6 Fairy Tale Retellings For Grown Ups

It is said that there is no such thing as an original idea. Everything we create, no matter how much we want to deny it, is influenced by something or someone who came before. Austin Kleon wrote a badass book about this, called Steal Like An Artist. I highly recommend it.



While I certainly appreciate reading novels that feel unique, it ultimately comes down to the author putting his/her own touches on a genre that’s been done thousands of times.

Reading a retelling is like listening to a cover song. I want it to sound familiar and honor the original artist, and I don’t want it to be an exact copy of the original song.

  1. Boy, Snow, Bird by Helen Oyeyemi

A loose retelling of Snow White, this is a unique story about three women and the strange connection between them. It’s an intense novel, emotionally deep, and intellectually challenging.

2. The Ice Queen by Alice Hoffman

A different spin on Hans Christian Anderson’s The Snow Queen. A woman is struck by lightning and afterward is changed forever. She goes in search of a man who has also survived a lightning strike and is affected in a different way.

3. The Bear and the Nightingale by Katherine Arden 

Based on Russian folklore, this is the first in a trilogy. Vasilisa and her siblings spends long winter nights huddled around the fire, listening to her nurse tell them fairy tales.

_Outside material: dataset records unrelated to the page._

Relaxed structures: Cu5NiSn2

One point defect at a time was put into Cu5NiSn2: Cu vacancy (site 2 of 3); Sn vacancy (site 1 of 2). The perfect cell has 32 atoms. Its lattice was held, and the atoms relaxed.

A neutral Cu vacancy (site 2 of 3) in Cu5NiSn2 (Pmm2), 32-atom cell, relaxed in PBE:
31
Lattice="-4.338 -5.4118 -4.862 4.338 5.4118 -4.862 4.338 -5.4118 -4.862" pbc="T T T"
Ni 4.338 -2.718 -11.22
Cu 2.156 -4.039 -10.464
Cu 2.172 -6.808 -10.434
Cu 2.177 -1.379 -10.442
Cu 6.5 -1.379 -10.442
Cu 0 -9.471 -8.999
Cu 0 -3.991 -8.981
Cu 4.338 -4.039 -8.981
Cu 0 -1.365 -9
Cu 4.338 -1.333 -8.976
Cu 2.178 -5.395 -8.277
Cu 2.18 0.025 -8.249
Cu 6.496 0.025 -8.249
Sn 2.077 -8.063 -8.014
Sn 2.169 -2.694 -7.992
Sn 6.507 -2.694 -7.992
Sn 0 -5.43 -6.587
Ni 4.338 -2.738 -6.47
Sn 0 -0.009 -6.531
Ni 4.338 2.672 -6.487
Ni 0 -2.735 -6.418
Sn 4.338 -0.061 -6.428
Cu -2.171 -4.023 -5.573
Cu 2.171 -4.023 -5.573
Cu 2.166 -1.396 -5.572
Cu 2.182 1.373 -5.602
Cu 0 -4.051 -4.08
Cu 0 -1.404 -4.118
Cu 2.16 0.017 -3.415
Sn 2.262 -2.651 -3.152
Sn 0 -0.023 -1.674

A neutral Sn vacancy (site 1 of 2) in Cu5NiSn2 (Pmm2), 32-atom cell, relaxed in PBE:
{"group": "Imm2", "cell": {"a": 8.676, "b": 10.824, "c": 9.724}, "sites": [["Cu", "4d", 0, 0.121, 0.8239], ["Cu", "4d", 0, 0.1258, 0.317], ["Cu", "4d", 0, 0.2508, 0.6068], ["Cu", "4d", 0, 0.2644, 0.0925], ["Cu", "4d", 0, 0.3812, 0.8391], ["Cu", "4d", 0, 0.3829, 0.3187], ["Cu", "8e", 0.2454, 0.3808, 0.1729], ["Cu", "8e", 0.2498, 0.3755, 0.6737], ["Ni", "4c", 0.2471, 0.5, 0.41], ["Ni", "4c", 0.2484, 0, 0.4089], ["Sn", "2a", 0, 0, 0.0701], ["Sn", "2a", 0, 0, 0.5684], ["Sn", "2b", 0, 0.5, 0.5777], ["Sn", "8e", 0.2489, 0.2483, 0.4229]]}

Relaxed crystal structures

UGe3 (Pm-3m), no spin, relaxed in r2SCAN:
{"group": "Pm-3m", "cell": {"a": 4.182}, "sites": [["U", "1a", 0, 0, 0], ["Ge", "3c", 0, 0.5, 0.5]]}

After their mother dies, their father remarries and the new step-mother refuses to honor their prior traditions. As evil approaches, Vasilisa must call on dangerous gifts she has long concealed so she can protect her family from the threat that seems to have stepped from her nurse’s frightening tales.

4. The Snow Child by Eowyn Ivey

A spin on a classic Russian fairy tale. During the 1920’s in Alaska, a childless couple build a little girl out of snow. The next morning the snow child has disappeared, and they find a shy blond girl running through the woods.

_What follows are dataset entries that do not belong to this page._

Relaxed structures: GeP

In GeP, every Ge atom was replaced by Sn or Pb. Each began in the structure of GeP, and the atoms and the lattice relaxed within its symmetry.

GeP (P-3m1), relaxed in rev-vdW-DF2 (VASP):
{"group": "P-3m1", "cell": {"a": 3.708, "c": 6.85}, "sites": [["Ge", "2c", 0, 0, 0.1817], ["P", "2d", "1/3", "2/3", 0.3338]]}

GeP (P-3m1), relaxed in PBEsol+D3(BJ) (GPAW):
{"group": "P-3m1", "cell": {"a": 3.668, "c": 6.348}, "sites": [["Ge", "2c", 0, 0, 0.1922], ["P", "2d", "1/3", "2/3", 0.3566]]}

GeP (P-3m1), relaxed in r2SCAN+D3(BJ) (GPAW) (doubtful: it relaxed to a cell whose proportions differ from the given one's by over 8%):
{"group": "P-3m1", "cell": {"a": 3.635, "c": 7.586}, "sites": [["Ge", "2c", 0, 0, 0.1611], ["P", "2d", "1/3", "2/3", 0.298]]}

GeP (P-3m1), relaxed in optB88-vdW (SIESTA):
{"group": "P-3m1", "cell": {"a": 3.758, "c": 7.049}, "sites": [["Ge", "2c", 0, 0, 0.1789], ["P", "2d", "1/3", "2/3", 0.3288]]}

SnP (P-3m1), relaxed in PBEsol+D3(BJ) (GPAW):
{"group": "P-3m1", "cell": {"a": 3.93, "c": 6.891}, "sites": [["P", "2d", "1/3", "2/3", 0.37], ["Sn", "2c", 0, 0, 0.2032]]}

PbP (P-3m1), unstable to distortion according to a learned potential, relaxed in rev-vdW-DF2 (VASP):
{"group": "P-3m1", "cell": {"a": 3.384, "c": 9.817}, "sites": [["P", "2d", "1/3", "2/3", 0.4376], ["Pb", "2c", 0, 0, 0.1674]]}

PbP (P-3m1), unstable to distortion according to a learned potential, relaxed in PBEsol+D3(BJ) (GPAW):
{"group": "P-3m1", "cell": {"a": 3.317, "c": 9.305}, "sites": [["P", "2d", "1/3", "2/3", 0.4337], ["Pb", "2c", 0, 0, 0.1706]]}

PbP (P-3m1), unstable to distortion according to a learned potential, relaxed in r2SCAN+D3(BJ) (GPAW):
{"group": "P-3m1", "cell": {"a": 3.351, "c": 9.82}, "sites": [["P", "2d", "1/3", "2/3", 0.4386], ["Pb", "2c", 0, 0, 0.1647]]}

PbP (P-3m1), unstable to distortion according to a learned potential, relaxed in optB88-vdW (SIESTA):
{"group": "P-3m1", "cell": {"a": 3.431, "c": 9.992}, "sites": [["P", "2d", "1/3", "2/3", 0.438], ["Pb", "2c", 0, 0, 0.1663]]}
Relaxed structures: TaSiC2

In TaSiC2, one Si atom in 8 was replaced by B or Al. All runs used one cell of 32 atoms, in which the atoms and the lattice relaxed.

B substituting for Si in TaSiC2 (P63mc), 1 in 8, relaxed in PBE (GPAW):
{"group": "P3m1", "cell": {"a": 6.437, "c": 10.909}, "sites": [["B", "1a", 0, 0, 0.9401], ["C", "1a", 0, 0, 0.7859], ["C", "1b", "1/3", "2/3", 0.2637], ["C", "1c", "2/3", "1/3", 0.4854], ["C", "1c", "2/3", "1/3", 0.9844], ["C", "3d", 0.0025, 0.5012, 0.7605], ["C", "3d", 0.1585, 0.3171, 0.9827], ["C", "3d", 0.1665, 0.3331, 0.4894], ["C", "3d", 0.3291, 0.1646, 0.2599], ["Si", "1b", "1/3", "2/3", 0.4415], ["Si", "3d", 0.0004, 0.5002, 0.9416], ["Si", "3d", 0.3307, 0.1654, 0.441], ["Ta", "1c", "2/3", "1/3", 0.1844], ["Ta", "1c", "2/3", "1/3", 0.6851], ["Ta", "3d", 0.1594, 0.3188, 0.6908], ["Ta", "3d", 0.1689, 0.3377, 0.1799]]}

Al substituting for Si in TaSiC2 (P63mc), 1 in 8, relaxed in PBE (GPAW):
{"group": "P3m1", "cell": {"a": 6.506, "c": 10.982}, "sites": [["Al", "1a", 0, 0, 0.9411], ["C", "1a", 0, 0, 0.7512], ["C", "1b", "1/3", "2/3", 0.2616], ["C", "1c", "2/3", "1/3", 0.486], ["C", "1c", "2/3", "1/3", 0.9887], ["C", "3d", 0.1667, 0.3334, 0.4857], ["C", "3d", 0.1731, 0.3463, 0.9912], ["C", "3d", 0.3335, 0.1667, 0.2608], ["C", "3d", 0.5008, 0.0015, 0.7638], ["Si", "1b", "1/3", "2/3", 0.4412], ["Si", "3d", 0.0032, 0.5016, 0.9436], ["Si", "3d", 0.3335, 0.1668, 0.4399], ["Ta", "1c", "2/3", "1/3", 0.1858], ["Ta", "1c", "2/3", "1/3", 0.687], ["Ta", "3d", 0.1672, 0.3344, 0.1849], ["Ta", "3d", 0.1687, 0.3374, 0.6852]]}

5. The True Story of Hansel and Gretel : A Novel of War and Survival by Louise Murphy

In the last months of the Nazi occupation of Poland, two children are abandoned by their parents, and seek safety in a  forest. They are found by an old woman who renames them Hansel and Gretel to hide their Jewish names, and takes them in, in an attempt to save their lives.

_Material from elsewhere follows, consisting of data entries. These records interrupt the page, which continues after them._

Relaxed structures: AlB7N6P2

In AlB7N6P2, every P atom was replaced by As or Sb. Each began in the structure of AlB7N6P2, and the atoms and the lattice relaxed within its symmetry.

AlB7N6As2 (Pm), held on the lattice of AlB7N6P2, relaxed in PBE+D3(BJ) (VASP):
{"group": "Pm", "cell": {"a": 4.332, "b": 2.565, "c": 16.95, "beta": 94.42}, "sites": [["Al", "1a", 0.2529, 0, 0.3393], ["As", "1b", 0.2895, 0.5, 0.4847], ["As", "1b", 0.7349, 0.5, 0.2796], ["B", "1a", 0.1191, 0, 0.9543], ["B", "1a", 0.1194, 0, 0.5762], ["B", "1a", 0.7345, 0, 0.7678], ["B", "1b", 0.214, 0.5, 0.136], ["B", "1b", 0.2338, 0.5, 0.7673], ["B", "1b", 0.6192, 0.5, 0.9544], ["B", "1b", 0.6447, 0.5, 0.5746], ["N", "1a", 0.2053, 0, 0.1318], ["N", "1a", 0.399, 0, 0.7667], ["N", "1a", 0.7842, 0, 0.9545], ["N", "1a", 0.7996, 0, 0.5909], ["N", "1b", 0.2841, 0.5, 0.9537], ["N", "1b", 0.8993, 0.5, 0.768]]}

Relaxed structures: Ge5Si2C

The amount of In in Ge5Si2C was varied, by putting it in place of one Ge atom (site 4 of 5) in cells of 32 and 8 atoms. In each cell the atoms and the lattice relaxed.

In substituting for Ge (site 4 of 5) in Ge5Si2C (P3m1), 5% In, relaxed in PBEsol (GPAW):
{"group": "P3m1", "cell": {"a": 7.573, "c": 12.656}, "sites": [["C", "1a", 0, 0, 0.8604], ["C", "3d", 0.0013, 0.5006, 0.8445], ["Ge", "1b", "1/3", "2/3", 0.4136], ["Ge", "1b", "1/3", "2/3", 0.6065], ["Ge", "1b", "1/3", "2/3", 0.8879], ["Ge", "1c", "2/3", "1/3", 0.3323], ["Ge", "3d", 0.1674, 0.3348, 0.3368], ["Ge", "3d", 0.3309, 0.1654, 0.8924], ["Ge", "3d", 0.3366, 0.1683, 0.4092], ["Ge", "3d", 0.3466, 0.1733, 0.5992], ["Ge", "3d", 0.5, 0, 0.6852], ["In", "1a", 0, 0, 0.6894], ["Si", "1b", "1/3", "2/3", 0.08], ["Si", "1c", "2/3", "1/3", 0.1445], ["Si", "3d", 0.1672, 0.3343, 0.145], ["Si", "3d", 0.3344, 0.1672, 0.0829]]}

In substituting for Ge (site 4 of 5) in Ge5Si2C (P3m1), 20% In, relaxed in PBEsol (GPAW):
8
Lattice="1.8785 -3.2536 0 -3.7569 0 0 0 0 -13.2229" pbc="T T T"
Ge 0 0 -11.919
C -1.878 -1.085 -11.374
In -1.878 -1.085 -9.186
Ge 0 0 -7.716
Ge 0 0 -5.312
Ge 0 -2.169 -4.342
Si 0 -2.169 -1.926
Si 0 0 -1.117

6. The Big Over Easy by Jasper Fforde

I guess technically Humpty Dumpty’s tale is a nursery rhyme, not a fairy tale, but that’s close enough. This novel is my absolute favorite re-telling. It’s so damn creative and dark and hilarious. I’m using the Goodreads blurb here because I can’t even describe it on my own!

From Goodreads: Humpty Stuyvesant Van Dumpty III, minor baronet, ex-convict, and former millionaire philanthropist, is found shattered to death beneath a wall in a shabby area of town. All the evidence points to his ex-wife, who has conveniently shot herself. But Detective Inspector Jack Spratt and his assistant Mary Mary remain unconvinced, a sentiment not shared with their superiors at the Reading Police Department, who are still smarting over their failure to convict the Three Pigs of murdering Mr. Wolff. Before long Jack and Mary find themselves grappling with a sinister plot involving cross-border money laundering, bullion smuggling, problems with beanstalks, titans seeking asylum, and the cut and thrust world of international chiropody.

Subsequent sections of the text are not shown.